> _GIVEN TEXT_:
+ + + +

Book Title: Tax, Law and Development

Editor(s): Brauner, Yariv; Stewart, Miranda

Publisher: Edward Elgar Publishing

ISBN (hard cover): 9780857930019

Section: Chapter 12

Section Title: Tax activists and the global movement for development through transparency

Author(s): Christians, Allison

Number of pages: 28

Abstract/Description:

Activists around the world are calling on governments to require public disclosure of information about how much and where in the world multinational companies pay taxes. Their goal is to awaken public attention to the systemic undertaxation of multinationals, to show that this undertaxation is connected to development failure in poor countries, and to convince law-makers that the public has an interest in changing this paradigm. In their quest for tax transparency, the activists are inserting themselves in an elite policy-making arena that has traditionally been closed both to them and to the countries on whose behalf they seek change. Tax transparency challenges the tax policy norms developed within this arena, while the activists’ demand for non-governmental participation in tax governance challenges the institutional foundations of contemporary international tax policy-making. This chapter identifies and explores the rise of a global tax transparency movement, what it reveals about global governance in tax law, and how it seeks to alter the substance of tax policy norms and the process of tax policy-making. The discussion begins with a profile of the identity and goals of global tax transparency activists. It then examines three ways these activists have gone about the task of pursuing tax reform: appeal to multinational companies, appeal to national legislatures, and appeal to the international tax community through the institutional architecture of the Organisation for Economic Co-operation and Development (OECD), a 34-member ‘rich nations’ club’. It analyses what these pathways to reform reveal about who defines tax policy in an economically, socially and politically integrated world.

+ + + +

List the three ways of pursuing tax reform that, according to the book chapter description, the activists have used.

> _INFORMATION PROVIDED_:
+ + + +

Simulation summary

Mn7CuN2 (space group P4/mmm, #123) was studied in BEEF-vdW (remark: doubtful), where its magnetic moment per atom equals 0.58 μB per atom. RhCoHgAl (space group F-43m) (on the lattice of RhCoZnAl) was studied in PBEsol, where its magnetic moment per atom equals 0.00 μB per atom. Mn4Pd4Pt5 (space group I4/m) was studied in vdW-DF, where its magnetic moment per atom equals 1.35 μB per atom. Within PBEsol, VPd3 (space group Pm-3m) is found to have a magnetic moment per atom of 0.31 μB per atom. Within vdW-DF2, MnPt7 (space group Cmmm, #65) (under biaxial strain of +1.5% in the (001) plane) is found to have a magnetic moment per atom of 0.57 μB per atom. CdCoF5 (space group Immm, #71) (ferromagnetic configuration) was studied in PBEsol, where its magnetic moment per atom equals 0.51 μB per atom. Within TM, HfFe2Al (space group P4/mmm) (P4/mmm order with 33% unlike pairs) is found to have a magnetic moment per atom of 0.08 μB per atom. A free-standing 2D crystal of FeCl3 was studied in PBEsol (remark: not the ground state), where its magnetic moment per atom equals 1.25 μB per atom. Within HSE06, CuZn2P2O8 (space group P-1, #2) (under biaxial strain of -1.2% in the (100) plane) is found to have a magnetic moment per atom of 0.08 μB per atom. Within MS-B86bl, fcc Fe ([110] axis strained uniaxially by -0.5%) is found to have a magnetic moment per atom of 2.67 μB per atom. Experiment gives Fe (fcc, Fm-3m) a saturation moment per atom of 2.5 μB (film, metastable fcc, epitaxial, high-spin, lattice constant 3.65 A). PdF2-type NiF2 (space group Pa-3, #205) (uudd state) was studied in PBEsol, where its magnetic moment per atom equals 0.00 μB per atom. Within PBEsol, Mn3PtNi2 (space group Cmmm, #65) (remark: not the ground state) is found to have a magnetic moment per atom of 2.15 μB per atom. AlB2-type MnB2 (space group P6/mmm, #191) ([1-100]–[0001] shear strain: +1.12%) was studied in AM05, where its magnetic moment per atom equals 0.00 μB per atom. As measured, unstrained MnB2 (AlB2 type, P6/mmm) has a saturation moment per atom of 0.0833 μB (bulk magnetic measurements). Within LDA, Fe2Ni (space group P-3m1, #164) is found to have a magnetic moment per atom of 1.84 μB per atom. Within r2SCAN-L, Mn2Ga2S5 (space group P-3m1) (spins ferromagnetic) is found to have a magnetic moment per atom of 1.11 μB per atom. Within HSE06, Er2CF2 (space group P-3m1, #164) is found to have a magnetic moment per atom of 1.20 μB per atom. Within HSE06, YFe2Ge2 (space group I4/mmm) (on the lattice of YPt2Ge2) is found to have a magnetic moment per atom of 1.16 μB per atom. Within PBEsol, Co7Ag (space group P-6m2, #187) ([11-20] axis strained uniaxially by +1.2%) is found to have a magnetic moment per atom of 1.42 μB per atom. Within PBEsol, Ni2In-type Mn2Sn (ferromagnetic configuration) is found to have a magnetic moment per atom of 1.95 μB per atom. In experiments on Mn2Sn (P63/mmc), the saturation moment per atom is 0.9 μB. Within r2SCAN, PbVS3 (space group Cmc21) (spins alternating (100) planes) is found to have a magnetic moment per atom of 0.00 μB per atom. MnH2 (space group I4/mmm, #139) (P = 10 GPa) was studied in PBEsol (remark: not the ground state), where its magnetic moment per atom equals 0.00 μB per atom. Within HSE06, Li2MnZrSe4 (space group P2/m) (spins ferromagnetic) is found to have a magnetic moment per atom of 0.62 μB per atom. Mn2SSe2 (space group R-3m) was studied in r2SCAN+rVV10, where its magnetic moment per atom equals 1.60 μB per atom. Within HISS, MnFeCo4Ga2 (space group P4/mmm, #123) is found to have a magnetic moment per atom of 1.56 μB per atom.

+ + + +

> _EXERCISE RESULT_:
- Appeal to multinational companies
- Appeal to national legislatures
- Appeal to the international tax community through the institutional architecture of the Organisation for Economic Co-operation and Development (OECD)